Further, he said, the state’s Workers’ Compensation law is meant to apply in cases of accidents which cause injury to workers in the workplace.

“All in all, it is hard to read any of those allegations with an ‘accidental’ gloss,” the judge said. “The Plaintiffs, for instance, do not ever say that Topgolf was negligent in disclosing the biometric data to the vendor, or that the failure to obtain consent was some sort of accident.
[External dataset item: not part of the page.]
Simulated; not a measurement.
{"formula": "Ag2GeO3", "space_group": "P2_12_12_1", "property": "point defect", "of": {"defect": "C on O's site", "site": ["O", "4a", 0.1945, 0.6436, 0.7107]}, "method": {"name": "DD-RSH-CAM supercell at one k-point, with the atoms held where r²SCAN left them after a search in PBEsol, and corrected for its size", "program": "VASP 6.6.1, with our DFT code for the band gap and the permittivities, and pydefect 0.10.1 for the correction", "known_error": "Four deep acceptors' levels were 0.4 to 1.2 eV deeper than measured."}, "notes": ["Those differ slightly, which adds to the error of any difference between the runs, and can by itself fail a check.", "Charges from +2 to −2 were calculated, in a supercell of 96 atoms whose images lie 11.6 Å apart. There, at one mean-value k-point, away from Γ, VASP relaxed 16 defect structures with PBEsol, and then, with r²SCAN, the best at each charge that the defect held. A relaxation stops, often at its first step in the second functional, once it is predicted to gain under 4 meV more in the first or 8 meV in the second, and that gain is counted. One that runs out of steps may have up to 50 meV left. The size correction (after Kumagai and Oba) uses a static permittivity of 9.2 to 9.7 by axis, from our DFT code's perturbation theory with r²SCAN. That functional gives this crystal a direct gap of only 0.51 eV, so the permittivity is a rough one, from a coarse k-mesh that avoids the points of high symmetry. Of three sites it is on the one that is lowest at a charge of −2, by 0.48 and 0.60 eV in PBEsol. Its other charges were started only there, and on another site its levels may differ.", "Each charge's spin was chosen in PBEsol, at a k-point that splits degenerate levels, so a higher one may be the true one. Only the nearest neighbours are listed, so longer bonds may be left out.", "In our tests on nine oxides of Zn, Cd or main-group metals, DD-RSH-CAM's gap was always wider than the measured one, by 0.7 eV on average. So this gap may be too wide, and levels may lie nearer one edge or both than is given.", "The remaining notes are on the crystal's structure and ground state.", "r²SCAN puts Cu's and Ag's filled d levels too high, so such a compound's gap is typically 0.8 to 1.5 eV too narrow, and can close."], "caution": "Some of these results are doubtful; see the notes after them.", "values": {"host_band_gap_eV": 2.11, "stable_charges": [2, 0, -1], "transition_levels": [{"charges": "+2/0", "above_valence_band_eV": 0.99, "below_conduction_band_eV": 1.11}, {"charges": "0/-1", "above_valence_band_eV": 1.95, "below_conduction_band_eV": 0.15}]}, "structure": {"cell": {"a": 4.655, "b": 6.985, "c": 10.569}, "sites": [["Ag", "4a", 0.0174, 0.1039, 0.2729], ["Ag", "4a", 0.0905, 0.1292, 0.6245], ["Ge", "4a", 0.019, 0.6319, 0.5646], ["O", "4a", 0.1516, 0.9154, 0.959], ["O", "4a", 0.1945, 0.6436, 0.7107], ["O", "4a", 0.2279, 0.3282, 0.9404]], "relaxed_in": "r²SCAN", "starting_structure": "a calculated one from the Materials Project"}, "ground_state": {"method": "r²SCAN", "program": "our DFT code", "energy_above_hull_meV_per_atom": 15, "magnetic_order": "none"}, "notes_on_the_results": {"notes": ["VASP then ran DD-RSH-CAM on five of the defect's structures and on the perfect cell, with the atoms held. Those are the states that were stable in r²SCAN or might become so, and the hybrid hasn't tested any other charge. The valence-band top is the perfect cell's highest level, moved by r²SCAN's step from its k-point to the true top, and the gap of 2.1 eV is DD-RSH-CAM's by our DFT code. DD-RSH-CAM's share of exact exchange falls from 100% at short range to 19% at long range, which is the inverse of the crystal's electronic permittivity, and is half way between at 0.4 Å.", "As the Fermi level rises through the gap, the defect's charge goes from +2 to 0, then −1. (+2/0) lies 0.99 eV above the valence-band top and 1.11 eV below the conduction-band bottom. It takes more than one electron at once (negative U), and there the charge +1 lies 0.45 eV higher. (0/−1) lies 1.95 eV above the valence-band top and 0.15 eV below the conduction-band bottom.", "Counting from the valence-band top, the study from r²SCAN's energies, in HSE06's gap of 1.3 eV, has (+2/+1) at 0.41 eV; (+1/0) at 0.71 eV. That puts (+2/+1) 0.90 eV and (+1/0) 0.60 eV below HSE06's conduction-band bottom.", "At a charge of −1, with one unpaired electron and 54% of the atoms' spin on one C and one Ag, it has 1 Ge at 1.89 Å and 3 Ag at 2.06 to 2.12 Å, where O had 1 Ge at 1.75 Å and 3 Ag at 2.19 to 2.31 Å. At a charge of 0, with two unpaired electrons and 36% of the atoms' spin on one C, it has 1 Ge at 1.91 Å and 3 Ag at 2.09 Å, where O had 1 Ge at 1.75 Å and 3 Ag at 2.19 to 2.31 Å. At a charge of +2, it has 1 O at 1.16 Å and 2 Ag at 2.08 to 2.26 Å, where O had 1 Ge at 1.75 Å and 3 Ag at 2.19 to 2.31 Å (of which 1 Ag is now 3.67 Å away and 1 Ge is now 2.93 Å away), and lies 1.3 Å off the site, and one Ge atom has moved 1.4 Å off its site.", "At a charge of +2, DD-RSH-CAM leaves a force of 3.1 eV/Å, net of any in the perfect cell, on an atom, so that state might gain up to some tenths of an eV by relaxing."]}, "run_times": {"this_property": ["Our DFT code, r²SCAN DFPT permittivity and Born charges with their ground state (24 atoms, 120 k-points, 440-point k-mesh for the density and further k-points of its own for the field's response): 12 min on 16 vCPUs (Intel Xeon).", "Our DFT code, RPA@r²SCAN dielectric matrix at one q-point with its ground state (24 atoms, 2 k-points, 1,433 empty bands, 150 eV screening cutoff): 34 s on 16 vCPUs (AMD EPYC).", "Our DFT code, DD-RSH-CAM single point (24 atoms, 64 k-points): 3.1 min on 32 vCPUs (Intel Xeon).", "Our DFT code, DD-RSH-CAM's screened stand-in single point with band energies (24 atoms, 64 k-points, bands at 1 k-point): 1.9 min on 32 vCPUs (AMD EPYC).", "Our DFT code, r²SCAN single point (24 atoms, 36 k-points): 24 s on 4 vCPUs (AMD EPYC).", "Our DFT code, HSE06 single point with band energies (24 atoms, 64 k-points, bands at 1 k-point): 2.7 min on 32 vCPUs (AMD EPYC).", "Our DFT code, r²SCAN single point with band energies (24 atoms, 64 k-points, bands at 4 k-points): 1.7 min on 4 vCPUs (Intel Xeon).", "Our DFT code, r²SCAN DFPT permittivity and Born charges with their ground state (24 atoms, 30 k-points): 5.7 min on 16 vCPUs (AMD EPYC).", "Our DFT code, r²SCAN DFPT Γ-point phonons with their ground state (24 atoms, 30 k-points): 79 min on 16 vCPUs (AMD EPYC).", "pydefect, finite-size charge corrections, 20 runs: 1 to 3 s each on 4 vCPUs (AMD EPYC), summing to 42 s.", "Its runs, timed or not, include those on the perfect crystal, and the semilocal search for the defect's structures."]}}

Rather, read in context, the Plaintiffs allege that Topgolf intentionally collected employee fingerprints for purposes of maintaining a biometric timekeeping system.

“No accident there.”

The judge also rejected the attempts to argue that 1- or 2-year statutes of limitations should apply in BIPA cases.
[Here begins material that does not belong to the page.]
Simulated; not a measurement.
{"formula": "InNpSnCl6", "space_group": "P-31c", "property": "relaxed structure and formation energy", "method": {"name": "r²SCAN+U (U = 1 eV on Np)", "program": "dft", "known_error": "On 18 oxides and halides of Np and Pu in our tests, each left out of the fit of its elements' energies, it missed measured formation enthalpies by 0.04 eV per atom on average, but, partly against estimated enthalpies, it put some halides 0.05 to 0.27 too low."}, "notes": ["A learned potential took the relaxation's first steps, and DFT finished it. No distortion of lower symmetry was looked for, except any that an order of spins or orbitals brings, so the crystal may be unstable against one.", "The values with spin–orbit coupling rest on a further run, with no atom moved and the spins started along c. All the others leave it out.", "The hull is built from a list of measured and predicted phases of these elements, in the same method. Most of those were relaxed by a learned potential and then loosely by DFT, which in a few left the potential's cell as it was.", "The energies of the metals with a U, and of O₂, F₂ and Cl₂, each have a shift that is fitted to measured formation enthalpies.", "In our tests on halides, partly against estimated enthalpies, the method favoured trivalent Np too much, by up to 0.25 eV per atom, which bears on the energy above the hull.", "Our list of phases has no other structure of this formula, so none was compared.", "The moments on neptunium are the spins alone, without the orbital moment, which opposes the spin and is usually as large or larger. The real moments on neptunium, and their order, may be quite different, or they may vanish.", "Neptunium has no stable isotope, so this crystal is radioactive.", "The formation energy isn't corrected for spin–orbit coupling.", "In our tests on NpO₂ and PuO₂, the gap in r²SCAN+U was 0.9 to 1.4 eV too narrow (against the measured gaps in McCleskey et al., J. Appl. Phys. 113, 013515, 2013).", "r²SCAN+U can choose the wrong magnetic order, or give one to a crystal that really has none."], "caution": "Some of these results are doubtful; see the notes after them.", "values": {"formation_energy_eV_per_atom": -1.617, "energy_above_hull_meV_per_atom": 91, "band_gap_eV": 2.63, "gap_is_direct": false, "least_direct_gap_eV": 2.69, "density_g_per_cm3": 3.68, "volume_Å3_per_atom": 34.22, "magnetic_order": "ferromagnetic", "kind_of_order_is_decided_in_this_method": false, "net_moment_μB_per_formula_unit": 4.0, "band_gap_with_spin_orbit_eV": 2.57, "dimensions_of_bonding": 3, "is_polar": false, "nearest_neighbours_Å": {"Np–Cl": 2.77, "Sn–Cl": 2.84, "In–Cl": 3.2}, "neighbours": {"In": "6 Cl at 3.20 Å [InCl₆ octahedron, angles 87 to 93°]", "Np": "6 Cl at 2.77 Å [NpCl₆ octahedron, angles 82 to 93°]", "Sn": "6 Cl at 2.84 Å [SnCl₆ octahedron, angles 79 to 95°]", "Cl": "1 Np at 2.77 Å, 1 Sn at 2.84 Å and 1 In at 3.20 Å"}, "lowest_mixture_of_other_formulas": [{"formula": "InCl3", "space_group": "C2/m", "share_of_atoms": 0.444, "formation_energy_eV_per_atom": -1.381, "structure_is_by_analogy": true}, {"formula": "NpCl3", "space_group": "P6_3/m", "share_of_atoms": 0.444, "formation_energy_eV_per_atom": -2.461, "structure_is_from": "the Materials Project"}, {"formula": "Sn", "share_of_atoms": 0.111}], "energy_above_that_mixture_meV_per_atom": 91}, "structure": {"cell": {"a": 7.415, "c": 12.934}, "sites": [["In", "2b", 0, 0, 0], ["Np", "2c", "1/3", "2/3", 0.25], ["Sn", "2d", "2/3", "1/3", 0.25], ["Cl", "12i", 0.0077, 0.3667, 0.1339]], "relaxed_in": "r²SCAN+U (U = 1 eV on Np)", "before_relaxation": {"source": "a calculated one from the Alexandria database", "space_group": "P-31c", "cell": {"a": 7.389, "c": 13.369}, "sites": [["In", "2b", 0, 0, 0], ["Np", "2c", "1/3", "2/3", 0.25], ["Sn", "2d", "2/3", "1/3", 0.25], ["Cl", "12i", 0.0126, 0.3702, 0.1363]]}}, "notes_on_the_results": {"notes": ["Through its 6 Cl, In shares corners with 6 Np and 6 Sn. Through its 6 Cl, Np shares edges with 3 Sn, and corners with 6 In. Through its 6 Cl, Sn shares edges with 3 Np, and corners with 6 In.", "The formation energy is relative to tetragonal In, Np's fitted energy, grey Sn and Cl₂'s fitted energy.", "The magnetic order is undecided, since the lowest states are too close to rank with confidence. The spins lie 7.4 Å or more apart and hardly couple, so they would be paramagnetic at all but the lowest temperatures.", "The gap depends on the order: in r²SCAN+U and on the same k-points, another state, with opposed spins and no net moment, has a gap that is 0.12 eV wider.", "Occupations of the f shells' natural orbitals, out of 1 for each spin, with U = 1 eV on Np: Np, majority 1.00 × 4, 0.04, 0.02 × 2 and minority 0.04, 0.03 × 2, 0.01 × 3, 0.00. These 5f orbitals are found without spin–orbit coupling, which would mix them, so the real states are combinations of them.", "The electrons with a U may settle in several states, and this is the lowest that a search found in this cell.", "The band gap is indirect, from Γ to a point near k = (0.67, −0.33, 0.33). Both edges of the gap belong to the majority spin. The least direct gap within one spin lies at Γ. Here k is in the reciprocal axes of the conventional cell."]}, "run_times": {"relaxation_and_ground_state": ["The learned potential PET-OMat, first guess at the structure, which DFT may not use (18 atoms): 7 s on 4 vCPUs (Intel Xeon).", "r²SCAN+U single point, 7 runs (18 atoms, spin-polarised): from 48 s (12 k-points, light settings) to 4.3 min (32 k-points) on 4 vCPUs (Intel Xeon), summing to 12 min.", "r²SCAN+U single point, 4 runs (36 atoms, spin-polarised, light settings): from 24 s (9 k-points) to 72 s (16 k-points) on 16 vCPUs (Intel Xeon), summing to 3.9 min.", "r²SCAN+U search for the lowest filling of the orbitals, 2 runs (18 atoms, 2×2×2 k-mesh, spin-polarised, light settings): 50 to 95 s each on 4 vCPUs (Intel Xeon).", "r²SCAN+U relaxation, 3 runs (18 atoms, spin-polarised): from 60 s (75 k-points, 2 steps) to 3.8 min (32 k-points, 9 steps) on 16 vCPUs (Intel Xeon), summing to 6.4 min.", "r²SCAN+U single point with band energies, 3 runs (18 atoms, spin-polarised): from 28 s (12 k-points, bands at 13 k-points) to 53 s (75 k-points, bands at 25 k-points) on 16 vCPUs (Intel Xeon), summing to 1.9 min.", "r²SCAN+U+SOC single point with band energies (18 atoms, 12 k-points, bands at 13 k-points): 4.2 min on 16 vCPUs (Intel Xeon).", "Together these used 5.3 vCPU-hours."]}}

The judge said BIPA claims are different from claims involving “slander, libel or … publication of matter” violating a right to privacy, in general, which carry a one-year limit.

And Judge Chang said the two-year limit on personal injury claims also aren’t applicable to BIPA claims, either, because there is a difference between “an injury to the person” and a claim based on a violation of “purely statutory rights,” as expressed in BIPA class actions.

The judge said, rather, Illinois’ general five-year statutory time limits should apply to BIPA claims.

The judge also granted part of the plaintiffs’ request to send a portion of the case back to Cook County’s courts, regarded as some of the most plaintiff-friendly courts in the country.

Judge Chang said any allegations based solely on a purely technical violation of the law – in this case, violations of the requirement to post a public schedule concerning how TopGolf would maintain the worker fingerprint data – can return to Cook County court.

However, any claims related to the obligations TopGolf owed to individual employees - in obtaining authorization and notifying them of the company’s policies and procedures concerning the storage and sharing of their data – can remain in federal court, the judge said.

Attorneys from a number of firms, including Werman Salas and the Fish firm, have lodged class actions under BIPA against hundreds of employers operating in Illinois in recent years. Most of the lawsuits center on the employers’ use of biometric time clocks.

The lawsuits have particularly proliferated since the Illinois Supreme Court’s decision in 2019, in the case known as Rosenbach v Six Flags. In that decision, the state high court determined plaintiffs don’t need to prove actual harm, and the court said the potentially crippling damages employers and other businesses may be forced to pay are simply a cost of doing business and would be “insignificant” compared to the duty to “safeguard” scanned biometric information.

Many of the lawsuits have settled, as employers have struggled to find defenses sufficient to blunt the lawsuits’ impact.

In this case, TopGolf is represented by attorney Anne E. Larson, and others with the firm of Ogletree, Deakins, Nash, Smoak & Stewart, of Chicago.